The Equalizer 3 wouldn’t qualify as the jewel of Denzel Washington’s filmography, but it belongs on the crown. Skeptics: Please watch this one on Netflix before it’s gone on July 1.

Washington has two Oscars and nine nominations to his name, plus multiple Tonys for his stage work, and he’s devoted a good portion of his career to bringing the work of playwright August Wilson to screens. He is rightfully regarded as a god-tier thespian. And yet Washington is no stranger to pageturner-y fluff, which he elevates with the same swagger he brings to Shakespeare. His three Equalizer movies are the middle ground between the stoic forcefulness of his award-worthy dramatic turns, and the multiple movies he made with hyper-dynamic director Tony Scott, in which he manages trains. (Unstoppable and the Taking of Pelham 123 remake.) But The Equalizer 3 perfects the formula.

As the Equalizer, Washington plays ex-Marine and DIA officer Robert McCall, who is supposedly out of the hero game, except that he keeps getting recruited by those in need, over and over and over again. He can’t help it! He loves to do good, using his honed sense of sight and sound, which director Antoine Fuqua treats like a superpower.
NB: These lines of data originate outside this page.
O 5.442 5.948 12.06
O 10.923 3.746 12.181
O 5.265 1.23 12.255
O 8.118 4.521 12.421
Zn 5.002 10.344 12.419
O 2.852 4.269 12.518
O 10.143 1.165 12.841
Ga 0.966 1.316 13.115
Ga 9.792 8.931 13.121
O 8.298 7.751 13.233
Ga 2.28 9.13 13.357
Zn 4.354 4.907 13.455
O 3.261 7.367 13.54
O 0.547 8.28 13.454
Ga 5.944 2.049 13.71
O 0.635 5.599 13.689
O 7.793 2.205 13.837
Ga 6.688 8.444 13.776
Al 10.996 4.007 13.926
O 1.525 10.776 13.945
O 5.872 3.849 14.044
Al 7.757 4.069 14.085
O 6.256 10.194 14.091
O 1.011 2.643 14.361
O 9.486 9.932 14.612
Al 0.663 6.982 14.679
In 9.302 1.057 14.809
O 9.477 3.894 14.861
O 7.468 5.582 15.067
O 3.106 9.245 15.131
O 5.746 7.617 15.24
Al 3.651 7.522 15.344
O 5.318 1.456 15.39
O 4.134 5.712 15.369
O 10.212 7.236 15.627
Al 1.944 10.453 15.678
Al 6.19 10.94 15.685
Al 5.832 5.694 15.845
O 1.984 6.782 15.784
O 3.073 3.418 15.864
Al 1.393 2.552 16.12
Al 2.488 5.068 16.133
Al 8.652 6.488 16.066
Al 9.832 8.971 16.075
O 7.828 0.311 16.241
O 2.231 1.021 16.319
O 10.524 1.891 16.431
Al 4.599 2.769 16.421
O 0.705 4.281 16.399
O 8.193 8.237 16.386
O 0.466 9.67 16.388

The first in the series, 2014’s The Equalizer (also on Netflix) is kind of a mess: Washington is stuck dealing with sappy drama before Fuqua overplays his John Wick-level skills. There’s no balance, no tension, and fewer beatdowns than you might expect a movie in which McCall needs to take down Russian sex traffickers. But the one time the Equalizer sets his watch to his the exact amount of time it’ll take him to slice through a room full of goons, then executes his plan in ice-cold fashion… Well, that’s gold.

The Equalizer 2 (also on Netflix!) inches closer to what works without fully cracking a plot that gives Washington much to chew on. And what works is watching the star smack guys around. Also, like another TV adaptation franchise, the Mission: Impossible series, it acknowledges that putting your hero on a train is an easy way to create momentum in and outside a fight scene.

Fuqua turns the tables in The Equalizer 3 to maximum effect: As we have noted before, McCall essentially becomes Michael Myers in the threequel, stalking and hunting and knifing his way through unsuspecting victims. Luckily, the target of his slasher mayhem is the Italian mafia, who are very unkind to the locals of the Amalfi Coast! And in each action sequence, Washington strikes terror.

On top of the horror-tinged cinematography from legend Robert Richardson, Fuqua wisely avoids treating McCall as unkillable, which he seemed to be in the past installments. The opening sequence finds McCall plowing through baddies — hoping to avenge a couple bankrupted by cyber-crime, which puts him in good company with The Beekeeper and Thelma — but in the end, he takes a devastating shot to the back. Bad! Luckily, a local stumbles across his unconscious body and nurses him back to health. The respite of laying low and drinking espresso brings him closer to the village, which is plagued by mafiosos. His ruffling of feathers catches the eye of a CIA agent played by Dakota Fanning, who co-starred with Washington as the little kidnapped girl in 2004’s Man on Fire, and is now somehow old enough for a role as a CIA agent.

There’s a surprising amount of sensitive dialogue between Washington and his Italian company as he learns of their constant fear and the mafia stranglehold on their businesses. Fanning is a formidable performer opposite him when she enters the picture, with a number of fair questions as to why vigilante justice is even mildly acceptable to a man of honor. All this is threaded between actual action scenes, unlike the oil-and-water combo of The Equalizer, and Fuqua and Washington never mask the fact that a 68-year-old man is performing the stunts. The punches the Equalizer takes hurt as much as the ones he delivers. (Tom Cruise could learn this lesson.)

There are many great Denzel Washington action movies that rank above The Equalizer 3 in the pantheon — here they are, in fact — but in this era, it’s easy to see a “3” in a title and completely dismiss the effort. The Equalizer 3 deserves the attention — at the very least, to prepare you for The Equalizer 4.